The government should extend and clarify "safe harbor" protection, which exempts employers from liability, so they can add annuities as an option in 401(k) retirement plans, said Christine Marcks, president of retirement at Prudential Financial Inc., based in Newark, N.J., at a hearing yesterday in Washington. Annuities also should be permitted as a default investment, Marcks said.

"Some plan sponsors decline to consider offering guaranteed lifetime-income solutions because of a mistaken belief they'll have fiduciary liability if the insurer's financial strength deteriorates in the future," Marcks said.

The two-day hearing, which began yesterday, follows a request for comment from the Labor and Treasury departments that drew almost 800 letters on the issue of lifetime income.

Employers have been reluctant to adopt annuities because of concerns about fees and potential liabilities in picking the insurers. Annuities are insurance contracts that guarantee payments in exchange for upfront payments.

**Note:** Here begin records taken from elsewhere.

Relaxed structures from a DFT study of P on Si's site next to a vacancy of C in SiC (P63mc)

They can include metastable forms and reference structures, such as a clean host or a free molecule. Learned potentials proposed many of the starting structures, and made any amorphous part.

A periodic cell (C199PSi199, charge -1), relaxed in HSE06:
399
Lattice="15.3638 0 0 -7.6819 13.3055 0 0 0 20.1123" pbc="T T T"
Si 3.072 0.01 -0.001
Si -1.49 2.631 0.021
Si 10.782 2.643 0.012
Si 4.614 2.653 -0.001
Si 7.695 2.651 0.002
Si -3.058 5.311 0.005
Si 0.007 5.326 0.003
Si 3.078 5.323 0.002
Si 6.152 5.312 -0.001
Si 9.23 5.309 0.001
Si -1.538 7.988 -0.001
Si 1.54 7.986 0.001
Si 4.614 7.974 0.001
Si 0.001 10.646 0
Si 3.085 10.641 0.004
Si 6.16 10.627 0.001
Si -1.531 13.303 0.001
Si 1.563 13.298 0.007
Si 4.675 13.285 0.032
Si -7.512 13.222 0.065
C 2.971 0.023 1.867
C 6.121 -0.001 1.886
C 10.792 2.645 1.898
C -1.476 2.672 1.926
C 1.513 2.713 1.91
C 4.596 2.663 1.884
C 7.69 2.652 1.888
C -3.068 5.327 1.89
C -0.001 5.348 1.89
C 3.072 5.332 1.887
C 6.145 5.309 1.885
C 9.228 5.307 1.887
C -1.547 8 1.885
C 1.533 7.994 1.888
C 4.599 7.964 1.886
C 7.677 7.951 1.88
C 10.743 7.993 1.883
C 3.073 10.642 1.889
C 6.118 10.577 1.881
C 9.161 10.639 1.852
C -3.102 10.66 1.877
C -0.011 10.651 1.885
C 1.562 13.3 1.892
C 4.716 13.281 1.914
Si -6.567 12.505 2.286
Si 12.339 1.747 2.533
P 0.044 1.777 2.537
Si 3.046 1.768 2.505
Si 6.136 1.773 2.51
Si 9.236 1.768 2.517
Si 4.603 4.433 2.513
Si 7.685 4.427 2.513
Si 10.767 4.426 2.518
Si -1.525 4.458 2.529
Si 1.534 4.473 2.523
Si -3.084 7.112 2.513
Si -0.009 7.119 2.515
Si 3.068 7.099 2.515
Si 6.14 7.083 2.511
Si 9.216 7.089 2.509
Si 4.6 9.737 2.513
Si 7.665 9.733 2.494
Si -4.658 9.795 2.496
Si -1.561 9.779 2.51
Si 1.53 9.769 2.515
Si -3.158 12.438 2.5
Si -0.007 12.424 2.513
Si 3.124 12.415 2.523
Si 6.305 12.324 2.599
C -6.212 12.457 4.336
C -0.009 1.83 4.404
C 3.057 1.791 4.399
C 6.137 1.78 4.403
C 9.217 1.777 4.409
C 12.296 1.774 4.422
C 4.602 4.44 4.406
C 7.678 4.436 4.406
C 10.753 4.438 4.41
C -1.545 4.46 4.416
C 1.53 4.459 4.412
C -3.086 7.113 4.405
C -0.01 7.112 4.408
C 3.064 7.103 4.409
C 6.138 7.095 4.405
C 9.21 7.098 4.403
C -4.636 9.778 4.391
C -1.554 9.772 4.403
C 1.525 9.766 4.408
C 4.596 9.752 4.409
C 7.661 9.756 4.395
C -3.106 12.432 4.394
C -0.015 12.426 4.405
C 3.064 12.422 4.414
C 6.107 12.403 4.479
Si 3.014 0.003 4.981
Si 6.12 0.003 5.014
Si 9.209 0.001 5.025
Si 15.341 0.009 5.019
Si -1.547 2.69 5.036
Si 1.536 2.688 5.032
Si 4.596 2.664 5.02
Si 7.676 2.662 5.024
Si 10.755 2.662 5.029
Si -3.084 5.34 5.029
Si -0.006 5.34 5.033
Si 3.07 5.333 5.03
Si 6.14 5.324 5.025
Si 9.214 5.326 5.025
Si -1.55 7.999 5.024
Si 1.529 7.994 5.027
Si 4.603 7.985 5.028
Si 7.673 7.99 5.02
Si 10.737 8.005 5.016
Si 3.067 10.647 5.028
Si 6.129 10.637 5.044
Si -3.1 10.66 5.012
Si -0.014 10.653 5.023
Si 9.184 10.691 4.976
Si 4.596 13.3 5.049
C 3.052 0.008 6.891
C 6.132 0.004 6.905
C 9.209 0.004 6.914
C 12.276 0.009 6.934
C 15.349 0.021 6.916
C -1.544 2.673 6.921
C 1.53 2.673 6.916
C 4.601 2.666 6.909
C 7.676 2.664 6.912
C 10.749 2.666 6.917
C -0.006 5.333 6.919
C 3.068 5.329 6.917
C 6.141 5.324 6.913
C 9.213 5.326 6.913
C 12.283 5.333 6.916
C -1.545 7.993 6.912
C 1.53 7.99 6.915
C 4.604 7.985 6.917
C 7.675 7.986 6.91
C 10.744 7.994 6.907
C 3.066 10.648 6.917
C 6.137 10.639 6.929
C -3.086 10.653 6.904
C -0.009 10.65 6.912
C 9.202 10.66 6.889
Si 1.526 0.894 7.536
Si 4.592 0.888 7.527
Si 7.671 0.888 7.537
Si 10.744 0.892 7.55
Si 13.817 0.896 7.547
Si 6.139 3.549 7.539
Si -0.006 3.557 7.545
Si 3.068 3.553 7.542
Si 9.212 3.552 7.541
Si 12.283 3.557 7.545
Si -1.544 6.219 7.543
Si 1.532 6.217 7.544
Si 4.606 6.213 7.543
Si 7.677 6.214 7.539
Si 10.746 6.22 7.539
Si -3.084 8.881 7.535
Si -0.007 8.877 7.54
Si 3.069 8.875 7.543
Si 6.141 8.871 7.547
Si 9.208 8.887 7.526
Si -4.627 11.542 7.523
Si -1.549 11.537 7.534
Si 1.529 11.536 7.541
Si 4.603 11.536 7.547
Si 7.673 11.543 7.533
C 1.532 0.893 9.432
C 4.603 0.889 9.425
C 7.677 0.889 9.432
C 10.747 0.891 9.441
C 13.821 0.894 9.44
C 6.143 3.549 9.432
C -0.004 3.553 9.437
C 3.07 3.552 9.434
C 9.215 3.55 9.435
C 12.286 3.553 9.438
C -1.541 6.214 9.435
C 1.534 6.213 9.436
C 4.607 6.211 9.435
C 7.68 6.211 9.433
C 10.75 6.214 9.433
C -3.078 8.875 9.429
C -0.004 8.874 9.434
C 3.07 8.873 9.436
C 6.142 8.87 9.438
C 9.213 8.876 9.425
C -4.616 11.536 9.423
C -1.541 11.534 9.429
C 1.532 11.534 9.435
C 4.604 11.534 9.439
C 7.677 11.538 9.43
Si 3.068 0.003 10.048
Si 6.14 0.002 10.05
Si 10.75 7.989 10.049
Si -6.15 10.649 10.047
Si -3.079 10.649 10.047
Si -0.004 0.004 10.052
Si 9.213 0.002 10.058
Si 12.286 0.004 10.058
Si -1.54 2.665 10.059
Si 1.534 2.664 10.054
Si 4.606 2.661 10.051
Si 7.679 2.662 10.054
Si 10.751 2.664 10.06
Si -3.077 5.327 10.056
Si -0.004 5.327 10.056
Si 3.071 5.325 10.055
Si 6.144 5.323 10.054
Si 9.216 5.324 10.054
Si -1.541 7.988 10.053
Si 1.533 7.987 10.056
Si 4.607 7.984 10.056
Si 7.681 7.986 10.052
Si -0.005 10.648 10.053
Si 3.069 10.648 10.057
Si 6.143 10.647 10.053
C 0 0.001 11.939
C 3.074 0 11.935
C 6.146 0.001 11.938
C 9.219 0 11.945
C 12.291 0.001 11.945
C -1.537 2.662 11.945
C 1.537 2.663 11.94
C 4.61 2.661 11.938
C 7.684 2.66 11.942
C 10.756 2.661 11.947
C -3.072 5.322 11.944
C -0.001 5.324 11.943
C 3.073 5.323 11.94
C 6.147 5.321 11.94
C 9.22 5.321 11.942
C -4.609 7.983 11.937
C -1.537 7.985 11.94
C 1.536 7.985 11.942
C 4.609 7.982 11.941
C 7.684 7.982 11.939
C -6.145 10.644 11.935
C -3.073 10.645 11.935
C -0.001 10.646 11.941
C 3.072 10.646 11.943
C 6.146 10.644 11.94
Si 0.001 1.774 12.57
Si 3.074 1.774 12.566
Si 6.147 1.774 12.57
Si 9.22 1.774 12.575
Si 12.294 1.773 12.577
Si -1.535 4.434 12.575
Si 1.537 4.437 12.568
Si 4.61 4.434 12.569
Si 7.684 4.434 12.571
Si 10.756 4.434 12.574
Si -3.072 7.096 12.57
Si 0 7.097 12.571
Si 3.073 7.096 12.571
Si 6.147 7.095 12.569
Si 9.22 7.095 12.569
Si -4.608 9.757 12.564
Si -1.537 9.759 12.568
Si 1.536 9.759 12.572
Si 4.609 9.757 12.568
Si 7.683 9.756 12.566
Si -6.144 12.418 12.565
Si -3.071 12.418 12.565
Si 0.001 12.419 12.572
Si 3.076 12.419 12.576
Si 6.147 12.418 12.57
C 0.006 1.771 14.46
C 3.078 1.772 14.456
C 6.151 1.772 14.462
C 9.225 1.772 14.468
C 12.299 1.77 14.47
C -1.531 4.429 14.469
C 1.54 4.437 14.457
C 4.612 4.433 14.46
C 7.687 4.432 14.463
C 10.76 4.43 14.467
C -3.067 7.09 14.462
C 0.003 7.095 14.463
C 3.075 7.094 14.462
C 6.148 7.092 14.459
C 9.223 7.091 14.46
C -4.602 9.752 14.454
C -1.532 9.756 14.46
C 1.54 9.757 14.463
C 4.61 9.753 14.457
C 7.686 9.752 14.456
C -6.139 12.414 14.454
C -3.065 12.415 14.455
C 0.008 12.418 14.464
C 3.082 12.418 14.47
C 6.152 12.415 14.46
Si -1.527 2.652 15.096
Si 1.541 2.663 15.077
Si 4.612 2.658 15.084
Si 7.688 2.658 15.088
Si 10.764 2.656 15.094
Si -3.066 5.316 15.09
Si 0.005 5.32 15.086
Si 3.076 5.32 15.084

"We have to solve the fiduciary issue first," said David Wray, president of the Profit Sharing/401k Council of America, a Chicago-based nonprofit representing 1,200 companies with 401(k) plans, at the hearing. "Employers want to know: Is my company guaranteeing this payment for the next 30 years? Am I going to get sued?"

Living Longer

Regulators and legislators are looking at Americans' retirement security because life expectancies are increasing and savings have shifted from traditional pension plans-where employers generally provide retired employees with lifetime payments-to defined contribution plans such as 401(k)s, according to the Labor Department. Participants in defined contribution plans increased to 67 million in 2007 from 11 million in 1975, the agency said.

An estimated 47% of Americans born between 1948 and 1954 may not be able to afford basic expenses and uninsured health-care costs through retirement, according to the Employee Benefit Research Institute, which is based in Washington.

Employers are also concerned about fees and how guarantees would be transferred if employees change jobs, said Wray at the hearing yesterday. Last year, 4% of employers offered a 401(k) plan with an annuity built in, according to Lori Lucas, defined contribution practice leader at Callan Associates Inc., a San Francisco-based investment-consulting firm.